◆ **What you need to do**
A) According to the interview below, who first gave Dan Frizza a chance to work in a recording studio?
B) Say yes or no to whether each statement agrees with the interview, and quote the words that decide it. (i) Frizza worked on a Gurrumul album at an early career stage; (ii) Frizza generally embellishes a song's ideas and sounds before its structure is formed; (iii) Frizza's musical interests have stayed the same over the years.

◆ **Passage to read**
Interview with Dan Frizza

Each month we’re going to interview a short list of producers that we believe have changed the face of Sydney music in their own particular and singular way. Each month we’ll be asking these producers a series of questions that will delve into their music, influences and trials and tribulations. So join us on this singular journey into the Sydney Music Producers scene.

Dan Frizza

1. How did you first get started in the music industry, and what inspired you to become a music producer.

I begun like most having freshly come out of my production degree with a very keen eye toward recording studios, I didn’t know what or how I would exactly be of use in that environment, but I knew it was something I needed to explore. Adam Wilkinson, the manager of now closed BJB studios in Surry Hills gave me my first couple of chances at doing this and I have just been lucky to be entrusted back into these special spaces everyday since.

2. What is your typical creative process when working on a new track or project.

I guess that’s pretty dependable on my position or role I’ve been asked to fulfill for the project, but, generally speaking, the very least I would start off with is getting the backbone, or template of the song down, once there’s the structure and sections clearly formed in front of me, that’s when I will start to embellish the ideas and sounds, sometimes I feel there are melodies hidden inside of the songs and it’s up to use to find those little gems, nurture and bring them out. I think these things require time to develop not only for the song to grow and envelope into something full beautiful but for us to also understand what the complete vision is and how to best achieve that.

3. Can you share any memorable or unique experiences you’ve had while working in the studio or collaborating with other artists.

I remember being thrust into a Gurrumul album quite early on in my career, an amazingly humbling experience as I felt it was the first time I was truly witnessing something so important on so many different levels of music and art in my life.

I remember when we sat him down with an acoustic guitar in the studio, he started playing and singing, I knew it was something so special, that we had to just get out of the way and capture this moment before it passed us by.

I think that’s what music is – moments that are quickly surpassed, almost day to day and it’s up to us to understand/be intelligent enough to know when and how to capture those pieces of history enfolding in front of us.

4. Are there any specific genres of music that you specialise in or particularly enjoy producing.

I’ve always been quite aware to not box myself in too much with regards to my career and what I want to work on/want to be known to be able to work on. I think if you’re good at music, whether you’re a producer or artist or anything in between, you have a universal understanding that brings something of essence and quality to the table. As long as the music and idea comes from the heart – you can cross genres quite effortlessly.

I have definitely grown and changed musical styles and interests over the years, my taste and focus of the kinds of music I work on and, even listen to is constantly evolving too. These days I find myself working on a country album one week to a brass band the next, to a major pop album the week after that! I thoroughly enjoy the challenge of those and I think all those experiences feed into the creativity and unique characters that I bring to those albums.

5. What are some essential skills or qualities that you believe that every successful music producer should have.

◆ **Given information**
Computed values

We ran transition-state theory on HSE06-D3(BJ)//r2SCAN+rVV10 on the reaction O-[C6H11]* + Ru(EtCp)2 → O-Ru(EtCp)* + [C6H11]EtCp (Ru(EtCp)2 = bis(ethylcyclopentadienyl)ruthenium) at a full inhibitor layer of 3-hexyne (bound by hexyne + H* → C6H11*; 3.0 per nm²), less one molecule per cell, on hydroxylated monoclinic ZrO2 (-111) surface with a bridging OH density of 4.5 nm⁻² (surface cell area 1.33 nm², p = 10 Pa) (remark: not checked against measurements; from a constrained structure, not a true saddle; the reference layer relaxed to a lower form; with estimated vibrations) and found that its log10 of the rate constant of the reaction from the adsorbed state in s⁻¹ (250 °C) is -23.1. When the reaction [C5H4N]* + MoF6 → F* + [C5H4N]MoF5* at a full inhibitor layer of pyridine (bound by pyridine → C5H4N* + ½ H2; 4.5 per nm²) on bare TiN(100) slab (surface cell area 1.78 nm², p = 10 Pa) is calculated with transition-state theory on rev-vdW-DF2//r2SCAN+rVV10 (remark: not checked against measurements; each molecule is taken to wait as the bound ion; from a constrained structure, not a true saddle; its electronic state is in doubt; the adsorbed precursor is ionized, so this holds only at about one per cell; the top may be a constrained point on the way into the layer; with estimated vibrations), the log10 of the rate constant of the reaction from the adsorbed state in s⁻¹ (400 °C) is -9.2. We ran transition-state theory on rev-vdW-DF2//r2SCAN+rVV10 on the reaction OH* + SiMe3(NHSiMe3) → hmds* + H2O (SiMe3(NHSiMe3) = hexamethyldisilazane) on amorphous HfO2 with 6.7 OH/nm² (surface cell area 1.19 nm², p = 10 Pa) (remark: this method missed its lab check on sticking probabilities; one patch of a glass that a learned potential made; with estimated vibrations) and found that its log10 of the rate constant of the reaction from the adsorbed state in s⁻¹ (250 °C) is 2.0. When the reaction Mo(cht)(CO)3 → Mo(cht)(CO)2* + CO (Mo(cht)(CO)3 = tricarbonyl(cycloheptatriene)molybdenum) at a full inhibitor layer of acetylacetone (enol) (bound by Hacac + NH2* → C5H7O2* + NH3; 3.4 per nm²) on amorphous Si3N4 surface with 4.3 NH2 nm⁻² and 4.3 NH nm⁻² (surface cell area 1.16 nm², p = 10 Pa) is calculated with transition-state theory on rev-vdW-DF2//r2SCAN+rVV10 (remark: not checked against measurements; from a constrained structure, not a true saddle; its edge-sharing tetrahedra may be unusually reactive; one patch of a glass that a learned potential made; the slab has a lower form; with estimated vibrations), the log10 of the rate constant of the reaction from the adsorbed state in s⁻¹ (250 °C) is -49.9. When the reaction aniline → C6H6N* + H* (by C-H scission) on clean (110) facet of Cu (surface cell area 1.08 nm², p = 10 Pa) is calculated with transition-state theory on rev-vdW-DF2//r2SCAN+rVV10 (remark: this method missed its lab check on sticking probabilities; with estimated vibrations), the log10 of the rate constant of the reaction from the adsorbed state in s⁻¹ (250 °C) is 1.8. We ran transition-state theory on rev-vdW-DF2//r2SCAN+rVV10 on the reaction [C2H3O2]* + Ta(NMe2)5 → NMe2* + [C2H3O2]Ta(NMe2)4* (Ta(NMe2)5 = pentakis(dimethylamido)tantalum) at a full inhibitor layer of acetic acid (bound by AcOH → C2H3O2* + ½ H2; 7.4 per nm²) on bare W(110) (1.48 nm² cell, gas at 10 Pa) (remark: not checked against measurements; a surface atom is drawn up, over an unknown barrier; from a constrained structure, not a true saddle; with estimated vibrations) and found that its log10 of the rate constant of the reaction from the adsorbed state in s⁻¹ (250 °C) is -67.0. When the reaction Mo(C6H6)2 → Mo(C6H6)* + C6H6 at a full inhibitor layer of aniline (bound by aniline + OH* → C6H6N* + H2O; 4.5 per nm²) on amorphous Al2O3 with 7.2 OH per nm² (1.11 nm² cell, gas at 10 Pa) is calculated with transition-state theory on optB88-vdW//r2SCAN+rVV10 (remark: not checked against measurements; a structure isn't fully relaxed; a surface atom is drawn up, over an unknown barrier; from a constrained structure, not a true saddle; one patch of a glass that a learned potential made; the slab has a lower form; with estimated vibrations), the log10 of the rate constant of the reaction from the adsorbed state in s⁻¹ (250 °C) is -78.3. We ran transition-state theory on HSE06-D3(BJ)//r2SCAN+rVV10 on the reaction [C6H4N3]* + Ru(EtCp)2 → EtCp* + [C6H4N3]Ru(EtCp) (Ru(EtCp)2 = bis(ethylcyclopentadienyl)ruthenium) at a full inhibitor layer of benzotriazole (bound by benzotriazole + OH* → C6H4N3* + H2O; 2.1 per nm²), less one molecule per cell, on amorphous SiO2 with 4.1 OH/nm² (surface cell area 1.45 nm², p = 10 Pa) (remark: not checked against measurements; from a constrained structure, not a true saddle; one patch of a glass that a learned potential made; the reference layer relaxed to a lower form; the slab has a lower form; with estimated vibrations) and found that its log10 of the rate constant of the reaction from the adsorbed state in s⁻¹ (250 °C) is -12.7. We ran transition-state theory on optB88-vdW//r2SCAN+rVV10 on the reaction Hf(OtBu)4 → Hf(OtBu)3* + OtBu* (Hf(OtBu)4 = tetrakis(tert-butoxo)hafnium) at a full inhibitor layer of butylphosphonic acid (bound by BuPO3H2 → PC4H10O3* + ½ H2; 5.7 per nm²), less one molecule per cell, on bare Ru(0001) (1.57 nm² cell, gas at 10 Pa) (remark: not checked against measurements; a surface atom is drawn up, over an unknown barrier; from a constrained structure, not a true saddle; the reference layer relaxed to a lower form; with estimated vibrations) and found that its log10 of the rate constant of the reaction from the adsorbed state in s⁻¹ (250 °C) is -62.0. When the reaction Si-H* + MoCl5 → Si-Cl* + MoHCl4 at a full inhibitor layer of butylphosphonic acid (bound by BuPO3H2 + H* → PC4H10O3* + H2; 5.1 per nm²), less one molecule per cell, on Si(100)-(2×1), with one H on each dimer atom (1.18 nm² cell, gas at 10 Pa) is calculated with transition-state theory on HSE06-D3(BJ)//r2SCAN+rVV10 (remark: not checked against measurements; a structure isn't fully relaxed; from a constrained structure, not a true saddle; its electronic state is in doubt; with estimated vibrations), the log10 of the rate constant of the reaction from the adsorbed state in s⁻¹ (400 °C) is -2.3. When the reaction HfI4 → HfI3* + I* on amorphous TiO2 with 4.1 OH/nm² (surface cell area 1.46 nm², p = 10 Pa) is calculated with transition-state theory on ωB97M-V//r2SCAN+rVV10 (remark: r2SCAN+rVV10 missed its lab check on sticking probabilities; one patch of a glass that a learned potential made; with estimated vibrations), the log10 of the rate constant of the reaction from the adsorbed state in s⁻¹ (250 °C) is 3.5. We ran transition-state theory on rev-vdW-DF2//r2SCAN+rVV10 on the reaction Mo(PhEt)2 → Mo(PhEt)* + PhEt* (Mo(PhEt)2 = bis(ethylbenzene)molybdenum) at a full inhibitor layer of butanal (bound by butanal → C4H7O* + ½ H2; 5.9 per nm²), less one molecule per cell, on bare Mo(110) (1.54 nm² cell, gas at 10 Pa) (remark: not checked against measurements; a structure isn't fully relaxed; from a constrained structure, not a true saddle; the inhibitors move aside, over an unknown barrier; with estimated vibrations) and found that its log10 of the rate constant of the reaction from the adsorbed state in s⁻¹ (250 °C) is -63.7. We ran transition-state theory on optB88-vdW//r2SCAN+rVV10 on the reaction HfCl4 → HfCl3* + Cl* at a full inhibitor layer of (dimethylamino)trimethylsilane (bound by SiMe3(NMe2) → SiC3H9* + C2H6N*; 1.3 per nm²) on bare C54-TiSi2(001) slab (surface cell area 1.57 nm², p = 10 Pa) (remark: not checked against measurements; from a constrained structure, not a true saddle; the inhibitors move aside, over an unknown barrier; the slab has a lower form; the top may be a constrained point on the way into the layer; with estimated vibrations) and found that its log10 of the rate constant of the reaction from the adsorbed state in s⁻¹ (250 °C) is 10.3. When the reaction Ru(tmm)(CO)3 → Ru(tmm)(CO)2* + CO (Ru(tmm)(CO)3 = tricarbonyl(trimethylenemethane)ruthenium) at a full inhibitor layer of acetic acid (bound by AcOH + OH* → C2H3O2* + H2O; 5.6 per nm²), less one molecule per cell, on Cu2O(100) with 5.6 bridging OH per nm² (a model of copper's native oxide) (1.43 nm² cell, gas at 10 Pa) is calculated with transition-state theory on optB88-vdW//r2SCAN+rVV10 (remark: not checked against measurements; with estimated vibrations), the log10 of the rate constant of the reaction from the adsorbed state in s⁻¹ (250 °C) is -11.3. When the reaction Si-H* + MoO2Cl2 → Si-Cl* + MoHO2Cl on 4H-SiC(0001) with 1 ML of H (one atop each surface Si) (surface cell area 0.98 nm², p = 10 Pa) is calculated with transition-state theory on rev-vdW-DF2//r2SCAN+rVV10 (remark: this method missed its lab check on sticking probabilities; on the hexagonally stacked one of this polytype's two terraces; with estimated vibrations), the log10 of the rate constant of the reaction from the adsorbed state in s⁻¹ (250 °C) is -3.3. When the reaction [C2H3O2]* + Ru(EtCp)2 → EtCp* + [C2H3O2]Ru(EtCp)* (Ru(EtCp)2 = bis(ethylcyclopentadienyl)ruthenium) at a full inhibitor layer of acetic acid (bound by AcOH → C2H3O2* + ½ H2; 6.8 per nm²) on clean (0001) facet of Co (surface cell area 1.47 nm², p = 10 Pa) is calculated with transition-state theory on optB88-vdW//r2SCAN+rVV10 (remark: not checked against measurements; a surface atom is drawn up, over an unknown barrier; from a constrained structure, not a true saddle; with estimated vibrations), the log10 of the rate constant of the reaction from the adsorbed state in s⁻¹ (250 °C) is -44.6. We ran transition-state theory on optB88-vdW//r2SCAN+rVV10 on the reaction MoCl5 → MoCl4* + Cl* at a full inhibitor layer of butanethiol (bound by BuSH + OH* → C4H9S* + H2O; 4.1 per nm²), less one molecule per cell, on amorphous WO3 with an OH density of 4.1 nm⁻², as a model of native W oxide (surface cell area 1.46 nm², p = 10 Pa) (remark: not checked against measurements; from a constrained structure, not a true saddle; one patch of a glass that a learned potential made; with estimated vibrations) and found that its log10 of the rate constant of the reaction from the adsorbed state in s⁻¹ (400 °C) is 1.8.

◆ **Answers for the exercise**
A) Adam Wilkinson, the manager of the now closed BJB studios in Surry Hills.

B)
(i) Yes: "I remember being thrust into a Gurrumul album quite early on in my career".
(ii) No: "once there’s the structure and sections clearly formed in front of me, that’s when I will start to embellish the ideas and sounds".
(iii) No: "I have definitely grown and changed musical styles and interests over the years".